Building Highways for Electrons on Semiconductor Chips

Moore's law states that the number of transistors on a semiconductor chip doubles every 18 months. However, as the feature size of semiconductor chips shrinks to nano-meter scale, dissipation increases exponentially, disrupting the normal operation of computing devices. Solving the problem of dissipation is a grand challenge in basic and applied science. In conventional semiconductor chips, dissipation is caused by the random scattering of electrons by impurities.

With funding from the W. M. Keck Foundation, researchers at Stanford University, led by principal investigator, Professor Shoucheng Zhang, and his colleagues, Yi Cui and David Goldhaber-Gordon, researched novel topological insulator materials where electrons move like automobiles on a highway, spatially separated into different lanes, avoiding backscattering and resulting dissipation.


In 2006, Zhang's group predicted theoretically that a quantum well of the mercury telluride and cadmium telluride is a two dimensional topological insulator where the two dimensional interior region is fully insulating, and electrons can only move along the edge of the sample, where opposite spin states counter-propagate.
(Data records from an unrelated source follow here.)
1. Y8BiSb5 (I-4): r²SCAN+rVV10 absolute value of the spin moment μ_S at the Y site (SOC included) 0.30 Bohr magnetons, total spin magnetization with SOC 5.16 μB per formula unit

1. SnSi4Ge2C in Cm, -3% biaxial strain in the (001) plane: PET-OMat-S (machine-learned potential) (remark: without LO-TO splitting) highest zone-center phonon 721 cm-1
2. hexagonal LaZnSi in P-6m2, No. 187, +3% biaxial strain in the (0001) plane, other dimensions held: DFT-HSE06 (remark: without LO-TO splitting) highest zone-center phonon 278 cm-1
At the LDA level, Ca4YScSe6 (C2/m) (remark: doubtful: it includes the strain energy of another functional's geometry) shows a formation energy from the elements of -1.97 eV atom⁻¹.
Calculations on Si substituting for Al at the Σ3 (112)[1-10] symmetric tilt grain boundary in L12 Al3Sc (solute coverage of 0.61 nm⁻²) with DFT-r2SCAN yield a smallest distance between an silicon atom and any scandium atom of 2.68 Å, a smallest distance between an silicon atom and any aluminum atom of 2.70 Å, a Bader charge of the Si solute of -2.04 e and a change in grain boundary normal expansion with respect to the clean boundary of -0.01 Å.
Calculated properties

rev-vdW-DF2 run on trigonal MoSnS4 in P-3m1, #164 finished: density of states N(E) averaged over approximately EF ± 0.2 eV = 0.236 states/eV per atom
LAK run on tetragonal PdAuAg6 in P4/mmm, #123, ε_biax = -0.8% in the (001) plane finished: density of states N(E) averaged over approximately EF ± 0.2 eV = 0.232 states/eV per atom
WC run on cubic MnAl in Pm-3m, #221, fixed MnPt cell (remark: doubtful) finished: density of states N(E) averaged over approximately EF ± 0.2 eV = 1.015 states/eV per atom, average Fermi velocity = 2.904 10⁵ m/s, spin polarisation near the Fermi level = -20.42 %
DFT-PBE run on trigonal Pb2GeSn in P3m1, #156, at p = 2 GPa finished: density of states N(E) averaged over approximately EF ± 0.2 eV = 0.389 states/eV per atom
DFT-r2SCAN run on tetragonal TiHfCN in P4/mmm, #123, ε_biax = +0.5% in the (001) plane finished: density of states N(E) averaged over approximately EF ± 0.2 eV = 0.279 states/eV per atom, average Fermi velocity = 7.029 10⁵ m/s
DFT-PBE run on BaMn2P2 in I4/mmm finished: density of states N(E) averaged over approximately EF ± 0.2 eV = 0.601 states/eV per atom, spin polarisation near the Fermi level = -36.72 %, largest atomic spin magnetic moment = 1.443 Bohr magnetons [experiment: BaMn2P2 (ThCr2Si2-type tetragonal, I4/mmm): ordered moment = 4.2 μB (powder, for Mn, neutron diffraction)]
DFT-r2SCAN run on trigonal ZrMoCN in P-3m1, #164 finished: density of states N(E) averaged over approximately EF ± 0.2 eV = 0.551 states/eV per atom
DFT-PBE run on monoclinic Ca2HfRuO6 in C2/m, #12, fixed Sr2HfRuO6 cell finished: density of states N(E) averaged over approximately EF ± 0.2 eV = 0.347 states/eV per atom, spin polarisation near the Fermi level = -99.95 %, largest atomic spin magnetic moment = 1.119 Bohr magnetons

## monoclinic HfO2 (P21/c), interstitial Au
r2SCAN results
remark: this charge state isn't settled
nearest-neighbour Au–O distance, charge state -2: 2.32 angstrom
nearest-neighbour Au–O distance, charge state -3: 2.33 angstrom

## quartz (silicon dioxide) (P3$_{2}$21), gold on the silicon site ($\mathrm{Au_{Si}}$)
HSE06 results
remark: this charge state isn't settled
nearest-neighbour Au–O distance, charge state +2: 1.92 angstrom
displacement of Au from the lattice site in charge state +2: 1.70 angstrom
nearest-neighbour Au–O distance, charge state 0: 1.92 angstrom
displacement of Au from the lattice site in charge state 0: 0.20 angstrom
nearest-neighbour Au–O distance, charge state -1: 1.94 angstrom
displacement of Au from the lattice site in charge state -1: 0.11 angstrom

## rhombohedral IGZO (R3m), gold on the indium site ($\mathrm{Au_{In}}$)
r2SCAN results
nearest-neighbour Au–O distance, charge state -1: 2.21 angstrom
displacement of Au from the lattice site in charge state -1: 0.05 angstrom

This effect, called the quantum spin Hall effect, occurs due to large spin-orbit coupling, and only when the device geometry reaches nano-meter dimensions, where the thickness of the quantum well is about 7 nm. This theoretical prediction was soon confirmed experimentally by a group of researchers at the University of Wurzburg in Germany. That group, led by Prof. Laurens Molenkamp, grows high mobility quantum wells with precisely controlled well thickness at the nano-meter scale. They can also control the Fermi level by varying the gate voltage. For devices with quantum well thickness of about 7nm, they find that electrons indeed conduct without dissipation along the edge channel, independent of the device width and length.

Discovery of the first topological insulator material in mercury telluride has launched a world-wide competition to find other topological materials with more robust properties, with larger energy gaps so that the resulting device could function well at room temperature. Zhang’s group also predicted the three dimensional topological insulator materials in alloys of bismuth and antimony telluride. These materials can be more readily fabricated in most laboratories around the world and have sufficiently large energy gaps for robust operation at room temperature. With Keck Foundation support, the Stanford group also theoretically predicted many more novel properties of topological insulators and have fabricated functional devices. In particular, Cui’s group fabricated a nano-wire device based on topological insulators with dramatically improved performance, and Goldhaber-Gordon’s group observed the superconducting Josephson effect of topological insulators, laying the groundwork for topological quantum computing.

Zhang’s pioneering work on topological insulators has earned him a number of international prizes. He was awarded the Europhysics Prize in 2010, the Oliver Buckley Prize of the American Physical Society in 2012, the Paul Dirac Medal and Prize in 2012 and most recently, the Physics Frontiers Prize in 2013. Sharing the limelight together with the eminent physicist Stephen Hawking at the award ceremony, Zhang mused about the importance of fundamental science: “Solving the critical problems of the world today requires us to think outside of the box, and to draw inspirations from seemingly disconnected branches of knowledge. Topology started out as one of the most abstract branches of mathematics, remarkably, it has now found applications in material science and could help to solve one of the most challenging problems facing the information society today.”